From the article on gig economy workers in Germany, list the three robust benefits given as examples of what employees get in return for solidarity with an employer.

Segment Start: Text under study

‘Lime juicers’: Gig economy workers threaten German labour model

Germany’s workers are struggling against a cultural shift in employment contracts as the gig economy booms.

Deliveroo
Food-delivery service workers in Germany took to the streets of Berlin to demand better working conditions in August [File: Krisztian Bocsi/Bloomberg]

In August, Stefano Lombardo was feeling pretty good about his job: After four years of hauling pizzas and burgers through Berlin, he was one of food-delivery startup Deliveroo’s most experienced riders, and the company had just promised him new gloves and a T-shirt with its teal-hued logo. Three days later, Deliveroo said it would shutter its operations in Germany.

“It came as a total surprise,” said Lombardo, a 41-year-old Italian who had worked for the startup since 2015, cycling across the German capital with a boxy backpack filled with food from any of dozens of restaurants. “It was a hard day for riders.”

Company loyalty has long been key to the social contract in Europe’s biggest economy: lengthy, sometimes lifelong solidarity with an employer is rewarded with robust benefits such as a company car, holiday bonuses, and pension plans. The rise of so-called gig economy jobs with the likes of Deliveroo, Uber, and AirBnB threatens that deal. The number of freelancers in Germany jumped by more than a third in the past decade, to 1.4 million, according to lobbying group BFB.

Segment End: Text under study
Segment Start: Data extract

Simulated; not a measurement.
{"formula": "Tl2InCrCl6", "space_group": "R-3", "property": "orbital make-up of the electronic states", "method": {"name": "r²SCAN+U+rVV10 (U = 1 eV on Cr), with Löwdin's projections of the states", "program": "our DFT code", "known_error": "In our tests on eleven compounds of Cr to Ni, VASP's U, which acts on other orbitals than our DFT code's, gave the d states 1 to 9 points more of the valence edge, in one made the lowest empty state another band's, and moved the d states' centre up by up to 0.4 eV and the anion's p down by up to 0.6 in the five where those were compared, while another choice of orbitals often changes a share by 10 to 60% of itself."}, "notes": ["Our DFT code projects the states on free atoms' orbitals, made orthogonal by Löwdin's method, and our own script averages over energy, so counts and shares are approximate.", "A shell's centre is the mean energy of the middle 80% of its filled states, over all its element's atoms, and its marks are the means around their 10% and 90% points. Its count includes its share of the bonds, so a formally empty shell has one too.", "Energies are from the valence-band top, and states are counted down to −17 eV. A shell may have gaps between its marks, so its centre is a mean and needn't be a level. Weight in a distant band can pull a mark far out, and the centre too.", "The U lowers the filled states of the shell that it acts on and raises the empty ones, so these figures depend on its size.", "The shares of the highest filled and the lowest empty state are means over any states that are degenerate with them. Those within 0.3 eV can differ, since a flatter band nearby can outweigh that state.", "The rest of the states lies in shells that aren't named, such as most elements' outer s, or in no orbital, as between the atoms. Most metals' empty p shells aren't projected on, so their neighbours' counts and shares take in part of that weight.", "These states are calculated without spin–orbit coupling, which would split In 5p and Tl 6p.", "The remaining notes are on the crystal's structure and ground state.", "In our tests on five chlorides and bromides, the gap in r²SCAN with a U was up to 1.5 eV too narrow.", "r²SCAN+U+rVV10 can choose the wrong magnetic order, or give one to a crystal that really has none."], "structure": {"cell": {"a": 7.703, "c": 15.923}, "sites": [["Tl", "6c", 0, 0, 0.2503], ["In", "3a", 0, 0, 0], ["Cr", "3b", 0, 0, 0.5], ["Cl", "18f", 0.0515, 0.2725, 0.5854]], "relaxed_in": "r²SCAN+U+rVV10 (U = 1 eV on Cr)", "starting_structure": "a calculated one from the Alexandria database"}, "values": {"filled_shells": {"Tl 6s": {"electrons_per_atom": 1.9, "centre_eV": -3.91, "lower_mark_eV": -5.4, "upper_mark_eV": -1.4}, "Tl 6p": {"electrons_per_atom": 0.7, "centre_eV": null, "lower_mark_eV": null, "upper_mark_eV": -1.8}, "In 5s": {"electrons_per_atom": 1.8, "centre_eV": -2.1, "lower_mark_eV": -5.4, "upper_mark_eV": -0.1}, "In 5p": {"electrons_per_atom": 0.9, "centre_eV": null, "lower_mark_eV": null, "upper_mark_eV": -2.2}, "Cr 3d": {"electrons_per_atom": 4.5, "centre_eV": -2.94, "lower_mark_eV": -5.6, "upper_mark_eV": -1.2}, "Cl 3p": {"electrons_per_atom": 5.4, "centre_eV": -2.92, "lower_mark_eV": -4.8, "upper_mark_eV": -1.6}}, "shares_within_0.3_eV_of_the_valence_band_top_percent": {"In 5s": 48, "Cl 3p": 41, "Cr 3d": 5, "Tl 6p": 1, "Tl 6s": 1, "the rest": 4}, "shares_within_0.3_eV_of_the_conduction_band_bottom_percent": {"Cr 3d": 57, "Cl 3p": 27, "In 5p": 5, "In 5s": 3, "Tl 6p": 1, "the rest": 7}, "shares_of_the_highest_filled_state_percent": {"In 5s": 52, "Cl 3p": 45, "Tl 6p": 1, "the rest": 3}, "shares_of_the_lowest_empty_state_percent": {"Cr 3d": 61, "Cl 3p": 24, "In 5p": 6, "Tl 6p": 1, "the rest": 7}}, "ground_state": {"method": "r²SCAN+U+rVV10", "program": "our DFT code", "energy_above_hull_meV_per_atom": 49, "magnetic_order": "antiferromagnetic"}, "notes_on_the_results": {"notes": ["Part of Tl 6p lies far down, among the s bands, which pull its lower mark down to −15.3 eV, and can pull its centre too, which comes out at −5.23 eV, so neither is given as a value.", "Part of In 5p lies far down, among the s bands, which pull its lower mark down to −15.2 eV, and can pull its centre too, which comes out at −6.19 eV, so neither is given as a value."]}, "run_times": {"this_property": ["Our DFT code, r²SCAN+U+rVV10 single point with density of states (20 atoms, 48 k-points, 405-point k-mesh for the density of states, spin-polarised): 2.8 min on 16 vCPUs (Intel Xeon)."]}}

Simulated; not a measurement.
{"subject": "Diffusion of one Mg adatom on Ni(111)", "series": ["Adatoms on Ni(111), in which the adatom changes", "Mg adatoms on metals' close-packed faces, in which the substrate's metal changes"], "substrate": "The cell has Ni₆₄ and one adatom, in 10.05 × 10.05 Å at 60°, and is 22.0 Å high. It was cut from the fcc crystal (a = 3.554 Å in RPBE), with close-packed rows along x, and its lowest 32 atoms are held. In RPBE the slab's moments of over 0.3 μB are all parallel. The clean slab was relaxed in each semilocal method, also from one random shake, which found nothing lower by over 0.02 eV. No other reconstruction was tried, whatever the real face does.", "method": {"RPBE": "Plane-wave PAW in the DFT code, with a cutoff of 420 eV (the middle of a smooth one), 3 × 3 k-points centred on Γ, Gaussian smearing of 0.15 eV extrapolated to zero, and a dipole correction. Spin is collinear, with a free moment. Each site and saddle is converged to 0.03 eV/Å on DFT's own forces, and each saddle's DFT curvature along its path is negative or nearly zero, unless a doubt says otherwise. Forces had an SCF tolerance of 1e-6 eV an atom, which is looser than the default. Each energy had the default, and the program's search for lower electronic states. In a magnetic slab that search keeps the order of the slab's moments.", "r²SCAN+rVV10": "Converged in the same way at its own lattice constant (-2.5%), with a cutoff of 510 eV. Its points began at RPBE's, and it had no search of its own for other sites or paths.", "search": "The learned potential PET-OMat-S v1.0.0, corrected to this case's 10 RPBE points, proposed the structures. From 6 unlike places it found 2 sites and traced 1 path between sites, and 4 exchanges with one surface atom, of which DFT followed the lowest if it came within about 0.6 eV of the hops. Every energy here is DFT's, but which sites a saddle joins, and the stability of each point in other directions, rest on that corrected potential.", "left_out": "The energies have no zero-point or thermal part, and no spin–orbit coupling. The cell is neutral, and the surface has no defects but those named."}, "known_errors": ["Against 84 (of 87, as 1 gave no value and 2 had not ended) measured barriers on flat faces, mostly of metals, r²SCAN+rVV10's median error is 28% (0.08 eV), more often too high than too low, which misses our mark of 20%. Between cases that share an adatom or a substrate and differ by over 0.1 eV, it has the right order in 159 of 176 pairs, with a mean error of 48% of the mean difference. The measurements have errors too, and those of different laboratories sometimes differ severalfold. On the 64 that all three have, the median errors are 26% in r²SCAN+rVV10, 27% in PBEsol and 19% in RPBE.", "Against 26 measured adsorption energies of metal atoms, nearly all on metals, r²SCAN+rVV10's median error is 26% (0.53 eV; always guessing the measured median gives 15%), and it binds too strongly in 21. That misses our mark of 10%.", "A harder search from other starts, begun on another potential, was made for 23 random cases of this sort (1 slower one had not ended, and may do worse). It changed none of 30 barriers by over 0.03 eV, and 2 more had a value in only one of the searches. Rearranged structures are only met by chance, and it met one over 0.1 eV below the usual search's lowest in 1 of those cases. In one its lowest site was 1.6 eV (20%) higher.", "In 15 random cases on flat metals, two more layers with a finer k-mesh and more vacuum changed barriers by a mean of 0.01 eV (2% of their mean size) and at most 0.03 eV, and adsorption energies by a mean of 0.04 eV (1% or less of their mean size) and at most 0.14 eV. In 1 case the larger cell gave no barrier. In one more the two cells' lowest sites were unlike structures, 2.8 eV apart.", "In 11 random cases on flat metals, a wider cell changed barriers by a mean of 0.01 eV (3% of their mean size) and at most 0.07 eV, and adsorption energies by a mean of 0.04 eV (1% of their mean size) and at most 0.11 eV. In one more the two cells' lowest sites were unlike structures, 1.1 eV apart."], "meanings": "An adsorption energy is from the clean slab and the free atom, and is negative where the atom binds. A barrier for hopping is the highest saddle on the lowest route that was found from the adatom's lowest site to a copy of it, less that site's energy. A structure counts as rearranged, and not as a site, if an atom of the slab has left its place, or if the adatom lies over 2 Å below where it would touch the slab from above (by covalent radii).", "energies_eV": {"barrier for hopping, in the easiest direction": {"RPBE": 0.033, "r²SCAN+rVV10": 0.043}, "adsorption energy": {"RPBE": -1.813, "r²SCAN+rVV10": -2.439}}, "rates_per_second": {"about": "At 25, 100, 250 and 400 °C, for crossing one copy of that saddle from the site that its barrier counts from, by transition-state theory with no tunnelling or recrossing. Every method takes RPBE's prefactors, which treat the adatom alone, on a held slab, as a quantum harmonic oscillator. The prefactors haven't been checked against measurements, and an error of 0.1 eV in a barrier changes a rate 49-fold at 25 °C and 5.6-fold at 400 °C.", "hopping, in the easiest direction": {"prefactor": "2.0e12, 2.0e12, 2.0e12, 2.0e12 (from vibrations of 2.7, 2.8 and 7.5 THz at the site, and 3.6 and 7.5 THz across the saddle)", "RPBE": "5.6e11, 7.2e11, 9.7e11, 1.1e12", "r²SCAN+rVV10": "3.8e11, 5.3e11, 7.8e11, 9.6e11"}}, "routes_in_RPBE": {"barrier for hopping, in the easiest direction": "Routes of this height span the whole plane. On the corrected potential one of them has 2 moves, of 1.5 and 1.4 Å, and advances by (-1.3, -2.2) Å."}, "sites_and_saddles_in_RPBE": {"lowest site": {"place": "an hcp hollow (above an atom of the second layer)", "nearest_neighbours_A": "2 Ni at 2.54, 1 Ni at 2.55", "height_over_the_clean_slab's_outermost_atom_A": 2.06, "most_displaced_atom_of_the_slab": "Ni, by 0.03 Å", "adatom's_Bader_charge_e": 1.1, "adatom's_Hirshfeld_moment_muB_along_the_top_layer's": 0.03, "change_in_the_work_function_eV": -0.99, "atoms_around_the_adatom_A": "Mg 0.00 0.00 0.00; Ni -1.28 0.72 -2.07; Ni 1.29 0.72 -2.07; Ni 0.01 -1.49 -2.07; Ni 0.01 2.88 -2.03; Ni -2.50 -1.46 -2.03; Ni 2.51 -1.46 -2.03; Ni 0.01 -0.02 -4.10"}, "saddle of the hop": {"energy_over_the_lowest_site_eV": 0.033, "place": "a bridge", "nearest_neighbours_A": "2 Ni at 2.48, 1 Ni at 2.92", "height_over_the_clean_slab's_outermost_atom_A": 2.06, "most_displaced_atom_of_the_slab": "Ni, by 0.06 Å", "adatom's_Bader_charge_e": 1.09, "adatom's_Hirshfeld_moment_muB_along_the_top_layer's": 0.03, "change_in_the_work_function_eV": -0.99, "rough_curvature_along_the_path_eV_per_A2": -0.2, "adatom's_share_of_that_motion": 0.99, "atoms_around_the_adatom_A": "Mg 0.00 0.00 0.00; Ni 1.30 -0.05 -2.11; Ni -1.30 -0.05 -2.11; Ni 0.00 2.11 -2.02; Ni 0.00 -2.20 -2.02; Ni 2.51 2.13 -2.05; Ni -2.52 2.13 -2.05; Ni 2.52 -2.23 -2.05; Ni -2.52 -2.23 -2.05; Ni 0.00 -0.78 -4.10"}, "other site 1": {"energy_over_the_lowest_site_eV": 0.011, "place": "an fcc hollow (above no atom of the second layer)", "nearest_neighbours_A": "1 Ni at 2.54, 2 Ni at 2.55", "height_over_the_clean_slab's_outermost_atom_A": 2.06, "most_displaced_atom_of_the_slab": "Ni, by 0.03 Å", "adatom's_Bader_charge_e": 1.1, "adatom's_Hirshfeld_moment_muB_along_the_top_layer's": 0.03, "change_in_the_work_function_eV": -0.99, "atoms_around_the_adatom_A": "Mg 0.00 0.00 0.00; Ni 0.00 1.46 -2.08; Ni -1.27 -0.75 -2.08; Ni 1.28 -0.75 -2.07; Ni -2.50 1.43 -2.04; Ni 2.51 1.43 -2.04; Ni 0.00 -2.91 -2.04"}}, "clean_surface": {"work_function_eV": {"RPBE": 4.86, "r²SCAN+rVV10": 4.98}, "top_layer's_d_band_centre_from_the_Fermi_level_eV": {"RPBE": {"Ni": -1.41}}, "largest_Hirshfeld_moment_of_an_atom_muB": {"RPBE": 0.71, "r²SCAN+rVV10": 0.84}}, "free_atom": {"moment_muB": {"RPBE": 0.0, "r²SCAN+rVV10": 0.0}}, "run_times": ["r²SCAN+rVV10 relaxation of a bulk metal in the DFT code (1 atoms): 9 s on 8 vCPUs (AMD EPYC).", "r²SCAN+rVV10 relaxation of a clean slab (64 atoms): 390 s on 16 vCPUs (AMD EPYC).", "RPBE relaxation of a bulk metal in the DFT code (1 atoms): 8 s on 8 vCPUs (AMD EPYC).", "RPBE relaxation of a clean slab, 2 runs (64 atoms): 31 to 157 s each on 16 vCPUs (AMD EPYC).", "search for sites and paths on the learned potential PET-OMat-S v1.0.0 (65 atoms): 75 s on 8 vCPUs (Intel Xeon).", "RPBE single points that steer the search in the DFT code, 3 runs (65 atoms): 122 to 206 s each on 16 vCPUs (AMD EPYC, Intel Xeon).", "search for sites and paths on the learned potential PET-OMat-S v1.0.0, corrected to the DFT points so far, 2 runs (65 atoms): 112 to 180 s each on 8 vCPUs (AMD EPYC).", "RPBE points that settle a minimum, and its search for lower states, in the DFT code, 2 runs (65 atoms): 204 to 223 s each on 16 vCPUs (AMD EPYC, Intel Xeon).", "RPBE points that settle a saddle, and its search for lower states, in the DFT code (65 atoms): 226 s on 16 vCPUs (Intel Xeon).", "RPBE single point of a clean slab, with the search for lower states, in the DFT code (64 atoms): 146 s on 16 vCPUs (AMD EPYC).", "RPBE states of a free atom in the DFT code (1 atoms): 7 s on 8 vCPUs (AMD EPYC).", "RPBE single points for the adatom's vibrations in the DFT code, 2 runs (65 atoms): 222 to 587 s each on 16 vCPUs (AMD EPYC, Intel Xeon).", "r²SCAN+rVV10 single point of a clean slab, with the search for lower states, in the DFT code (64 atoms): 299 s on 16 vCPUs (AMD EPYC).", "r²SCAN+rVV10 states of a free atom in the DFT code (1 atoms): 47 s on 8 vCPUs (AMD EPYC).", "r²SCAN+rVV10 points that settle a minimum, and its search for lower states, in the DFT code, 2 runs (65 atoms): 508 to 799 s each on 16 vCPUs (AMD EPYC).", "r²SCAN+rVV10 points that settle a saddle, and its search for lower states, in the DFT code (65 atoms): 605 s on 16 vCPUs (AMD EPYC)."]}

Segment End: Data extract

■ Problem solution:
- A company car
- Holiday bonuses
- Pension plans